Task requirements
Please copy the material under this line exactly, keeping every line.

------------------------------------

Q: What does r²SCAN+D3(BJ) give for LiBiOSe (space group P4/nmm, #129) (remark: without LO-TO splitting)?
A: The highest Γ-point phonon frequency is 482 cm^-1.

Q: What does r2SCAN meta-GGA give for monoclinic aluminum orthoniobate (under biaxial strain of -1% in the (001) plane)?
A: The maximum first-shell O–neighbour separation r_max is 2.189 angstrom and the strain perpendicular to the (001) plane is 0.634 %.

Q: What does DFT (PBEsol) give for VCo₃S₄ (space group P-43m, #215)?
A: The shear modulus (VRH average) is 23.05 GPa, the modulus of elasticity (Hill average) is 62.33 GPa, the elastic modulus C11 is 132.9 GPa, the elastic modulus C12 is 38.95 GPa, the elastic modulus C44 is 13.68 GPa and the Poisson's ratio (Voigt–Reuss–Hill average) is 0.352.

Task: estimate the PET-OMat-S (machine-learned potential) result for Y₂Pt₂Ag (space group Immm, #71).
Answer: bulk modulus K 103 GPa

Task: estimate the AM05 result for Ga3BN2P2 (space group P-4m2).
Answer: volume per atom 13.3 Å3/atom

Task: estimate the r2SCAN meta-GGA result for WNi₂ (space group Immm, #71) (under biaxial strain of -2% in the (001) plane).
Answer: unit cell dimension a 2.580 angstrom, cell length b 3.534 angstrom, c-axis length 7.776 angstrom, mass density 14.11 g/cm^3, nearest-neighbor distance averaged over all atoms 2.529 angstrom and shortest Ni–neighbor distance in the first coordination shell 2.515 angstrom

Task: estimate the HSE06 hybrid DFT result for TaVPd10 (space group C2/m) (on the lattice of HfTaPd10).
Answer: net magnetic moment μ 0.17 μB/atom

Q: What does r2SCAN meta-GGA give for Pb₄SnS₄Se (space group R-3m, #166) (under biaxial strain of -2% in the (0001) plane)?
A: The minimum optical phonon frequency ω_min at the Γ point (imaginary modes negative) is -27.02 cm^-1.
crystal	symmetry	case	method	result	measured
chalcopyrite MgSiP₂	-	[110] axis strained uniaxially by -1.5%	GW (G0W0@r²SCAN)	calculated minimum direct band gap 2.264 eV	unstrained MgSiP2 (chalcopyrite, I-42d): band gap 2.03 eV
Pd₂TeSeO₆	Cm	[010] axis strained uniaxially by +2%	QSGW	calculated minimum direct band gap 3.488 eV	-
lanthanum yttrium oxide La₇YO₁₂	Pm	biaxially strained by -0.8% in the (001) plane	HSE	calculated minimum direct band gap 4.053 eV; E(ε) − E(0) 1.475 meV per atom; mean in-plane normal stress in the tension-positive convention -1.739 GPa	-
potassium bismuth tin oxide KBiSn₂O₆	R3	-	HSE	calculated minimum direct band gap 3.864 eV; Hill shear modulus 72.68 GPa; isotropic Young's modulus in the Voigt–Reuss–Hill (VRH) scheme 184.2 GPa; elastic stiffness c11 249.5 GPa; elastic stiffness c12 112.5 GPa; elastic stiffness c13 68.15 GPa	-
CdBH₅	C2/c	fixed ZnBH₅ cell	HSE	calculated minimum direct band gap 4.155 eV; orientationally averaged effective hole mass (harmonic average) 0.780 mₑ	-
C₆H₆S₆	P2₁/c	external pressure of 6 GPa	HISS	calculated minimum direct band gap 3.735 eV; orientationally averaged effective hole mass (harmonic average) 1.748 mₑ	-
lead titanium tin oxide PbTi₂SnO₆	Fm3̄m	external pressure of 4 GPa	WC	calculated minimum direct band gap 1.208 eV	-
thallium rubidium tin oxide TlRbSn₂O₃	R3̄m	fixed CsRbSn₂O₃ cell	DD-PBE0	calculated minimum direct band gap 2.468 eV; 50th-percentile optical transition energy 4.849 eV	-
K3RbCdP2	R3m	-	M06-SX	calculated minimum direct band gap 1.306 eV	-
LaAlOSe₂	P4/nmm	-	PBE0	calculated minimum direct band gap 2.966 eV	-
C₁₀H₁₆N₂O₈Pd	P1	external pressure of 1 GPa	rVV10	calculated minimum direct band gap 2.575 eV	-
rubidium zinc indium chloride RbZnInCl₆	P312	-	HSE	calculated minimum direct band gap 5.251 eV; orientationally averaged effective hole mass (harmonic average) 2.277 mₑ	-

Within PET-OMat-S+D3(BJ) (machine-learned potential), a nanosheet of CdI2-type silicon disulfide (1-layer slab) is found to have a cleavage energy of 0.32 J/m².

Within r²SCAN+rVV10, a nanosheet of WMoSTe3 (P21/m, #11) (2L) is found to have a cleavage energy of 0.38 J/m².

Within PET-MAD-S 1.6+D3(BJ) (machine-learned potential), a sheet of ZrTe (P4/nmm) (1 layer) is found to have a cleavage energy of 0.51 J/m².

Within r²SCAN+D3(BJ), a nanosheet of Bi2PoSe2 (R3m, #160) (1-layer slab) is found to have a cleavage energy of 0.41 J/m².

Calculated properties

Crystal  Space group  Method  ρ [g/cm^3]  Decomposition energy (negative if stable) [meV per atom]  Cohesive energy [eV per atom]  Density of states at the Fermi level [per eV per atom]
hexagonal Y3ScSi3  P63/mcm  r²SCAN  3.56  188  5.01  0.40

We ran PET-OMat-S (machine-learned potential) on tetragonal Sm4SbSe3 [I4/mmm] (-3% (001) biaxial strain) and found that its mean atomic volume is 25.8 Å^3/atom.
Experimentally, C6H12O6Re2S2 (P-1) at ambient pressure has a volume of 11.32 Å³/atom (173 K, diffraction). When triclinic C6H12O6Re2S2 [P-1] (pressure: 2 GPa) is calculated with rVV10, the mean atomic volume is 10.0 Å^3/atom.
DFT results

Hf3Pt12Zn (space group P4/mmm) / r2SCAN / interband part of Im ε(ω) at a photon energy of 0.5 eV 33 / interband part of Im ε(ω) at a photon energy of 0.75 eV 18 / interband part of Im ε(ω) at a photon energy of 1 eV 18 / interband part of Im ε(ω) at a photon energy of 1.25 eV 21 / interband part of Im ε(ω) at a photon energy of 1.5 eV 25 / interband part of Im ε(ω) at a photon energy of 2 eV 43
Ca2TbUO6 (space group R3) / r2SCAN+U / non-4f contribution to the total magnetic moment 1 μB per formula unit / magnetization μ₀M without 4f moments 0.079 T
Pd<sub>3</sub>MnCa<sub>2</sub>Sb<sub>4</sub> (space group No. 115) / r2SCAN / mean Bader charge on calcium atoms 1.46 e / mean Bader charge on manganese atoms 0.67 e / mean Bader charge on palladium atoms -0.75 e / mean Bader charge on antimony atoms -0.34 e
CoY<sub>2</sub>La<sub>2</sub> (space group No. 12) / r2SCAN / density of states at the Fermi level 1.16 per eV per atom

------------------------------------

Task result
Q: What does r²SCAN+D3(BJ) give for LiBiOSe (space group P4/nmm, #129) (remark: without LO-TO splitting)?
A: The highest Γ-point phonon frequency is 482 cm^-1.

Q: What does r2SCAN meta-GGA give for monoclinic aluminum orthoniobate (under biaxial strain of -1% in the (001) plane)?
A: The maximum first-shell O–neighbour separation r_max is 2.189 angstrom and the strain perpendicular to the (001) plane is 0.634 %.

Q: What does DFT (PBEsol) give for VCo₃S₄ (space group P-43m, #215)?
A: The shear modulus (VRH average) is 23.05 GPa, the modulus of elasticity (Hill average) is 62.33 GPa, the elastic modulus C11 is 132.9 GPa, the elastic modulus C12 is 38.95 GPa, the elastic modulus C44 is 13.68 GPa and the Poisson's ratio (Voigt–Reuss–Hill average) is 0.352.

Task: estimate the PET-OMat-S (machine-learned potential) result for Y₂Pt₂Ag (space group Immm, #71).
Answer: bulk modulus K 103 GPa

Task: estimate the AM05 result for Ga3BN2P2 (space group P-4m2).
Answer: volume per atom 13.3 Å3/atom

Task: estimate the r2SCAN meta-GGA result for WNi₂ (space group Immm, #71) (under biaxial strain of -2% in the (001) plane).
Answer: unit cell dimension a 2.580 angstrom, cell length b 3.534 angstrom, c-axis length 7.776 angstrom, mass density 14.11 g/cm^3, nearest-neighbor distance averaged over all atoms 2.529 angstrom and shortest Ni–neighbor distance in the first coordination shell 2.515 angstrom

Task: estimate the HSE06 hybrid DFT result for TaVPd10 (space group C2/m) (on the lattice of HfTaPd10).
Answer: net magnetic moment μ 0.17 μB/atom

Q: What does r2SCAN meta-GGA give for Pb₄SnS₄Se (space group R-3m, #166) (under biaxial strain of -2% in the (0001) plane)?
A: The minimum optical phonon frequency ω_min at the Γ point (imaginary modes negative) is -27.02 cm^-1.
crystal	symmetry	case	method	result	measured
chalcopyrite MgSiP₂	-	[110] axis strained uniaxially by -1.5%	GW (G0W0@r²SCAN)	calculated minimum direct band gap 2.264 eV	unstrained MgSiP2 (chalcopyrite, I-42d): band gap 2.03 eV
Pd₂TeSeO₆	Cm	[010] axis strained uniaxially by +2%	QSGW	calculated minimum direct band gap 3.488 eV	-
lanthanum yttrium oxide La₇YO₁₂	Pm	biaxially strained by -0.8% in the (001) plane	HSE	calculated minimum direct band gap 4.053 eV; E(ε) − E(0) 1.475 meV per atom; mean in-plane normal stress in the tension-positive convention -1.739 GPa	-
potassium bismuth tin oxide KBiSn₂O₆	R3	-	HSE	calculated minimum direct band gap 3.864 eV; Hill shear modulus 72.68 GPa; isotropic Young's modulus in the Voigt–Reuss–Hill (VRH) scheme 184.2 GPa; elastic stiffness c11 249.5 GPa; elastic stiffness c12 112.5 GPa; elastic stiffness c13 68.15 GPa	-
CdBH₅	C2/c	fixed ZnBH₅ cell	HSE	calculated minimum direct band gap 4.155 eV; orientationally averaged effective hole mass (harmonic average) 0.780 mₑ	-
C₆H₆S₆	P2₁/c	external pressure of 6 GPa	HISS	calculated minimum direct band gap 3.735 eV; orientationally averaged effective hole mass (harmonic average) 1.748 mₑ	-
lead titanium tin oxide PbTi₂SnO₆	Fm3̄m	external pressure of 4 GPa	WC	calculated minimum direct band gap 1.208 eV	-
thallium rubidium tin oxide TlRbSn₂O₃	R3̄m	fixed CsRbSn₂O₃ cell	DD-PBE0	calculated minimum direct band gap 2.468 eV; 50th-percentile optical transition energy 4.849 eV	-
K3RbCdP2	R3m	-	M06-SX	calculated minimum direct band gap 1.306 eV	-
LaAlOSe₂	P4/nmm	-	PBE0	calculated minimum direct band gap 2.966 eV	-
C₁₀H₁₆N₂O₈Pd	P1	external pressure of 1 GPa	rVV10	calculated minimum direct band gap 2.575 eV	-
rubidium zinc indium chloride RbZnInCl₆	P312	-	HSE	calculated minimum direct band gap 5.251 eV; orientationally averaged effective hole mass (harmonic average) 2.277 mₑ	-

Within PET-OMat-S+D3(BJ) (machine-learned potential), a nanosheet of CdI2-type silicon disulfide (1-layer slab) is found to have a cleavage energy of 0.32 J/m².

Within r²SCAN+rVV10, a nanosheet of WMoSTe3 (P21/m, #11) (2L) is found to have a cleavage energy of 0.38 J/m².

Within PET-MAD-S 1.6+D3(BJ) (machine-learned potential), a sheet of ZrTe (P4/nmm) (1 layer) is found to have a cleavage energy of 0.51 J/m².

Within r²SCAN+D3(BJ), a nanosheet of Bi2PoSe2 (R3m, #160) (1-layer slab) is found to have a cleavage energy of 0.41 J/m².

Calculated properties

Crystal  Space group  Method  ρ [g/cm^3]  Decomposition energy (negative if stable) [meV per atom]  Cohesive energy [eV per atom]  Density of states at the Fermi level [per eV per atom]
hexagonal Y3ScSi3  P63/mcm  r²SCAN  3.56  188  5.01  0.40

We ran PET-OMat-S (machine-learned potential) on tetragonal Sm4SbSe3 [I4/mmm] (-3% (001) biaxial strain) and found that its mean atomic volume is 25.8 Å^3/atom.
Experimentally, C6H12O6Re2S2 (P-1) at ambient pressure has a volume of 11.32 Å³/atom (173 K, diffraction). When triclinic C6H12O6Re2S2 [P-1] (pressure: 2 GPa) is calculated with rVV10, the mean atomic volume is 10.0 Å^3/atom.
DFT results

Hf3Pt12Zn (space group P4/mmm) / r2SCAN / interband part of Im ε(ω) at a photon energy of 0.5 eV 33 / interband part of Im ε(ω) at a photon energy of 0.75 eV 18 / interband part of Im ε(ω) at a photon energy of 1 eV 18 / interband part of Im ε(ω) at a photon energy of 1.25 eV 21 / interband part of Im ε(ω) at a photon energy of 1.5 eV 25 / interband part of Im ε(ω) at a photon energy of 2 eV 43
Ca2TbUO6 (space group R3) / r2SCAN+U / non-4f contribution to the total magnetic moment 1 μB per formula unit / magnetization μ₀M without 4f moments 0.079 T
Pd<sub>3</sub>MnCa<sub>2</sub>Sb<sub>4</sub> (space group No. 115) / r2SCAN / mean Bader charge on calcium atoms 1.46 e / mean Bader charge on manganese atoms 0.67 e / mean Bader charge on palladium atoms -0.75 e / mean Bader charge on antimony atoms -0.34 e
CoY<sub>2</sub>La<sub>2</sub> (space group No. 12) / r2SCAN / density of states at the Fermi level 1.16 per eV per atom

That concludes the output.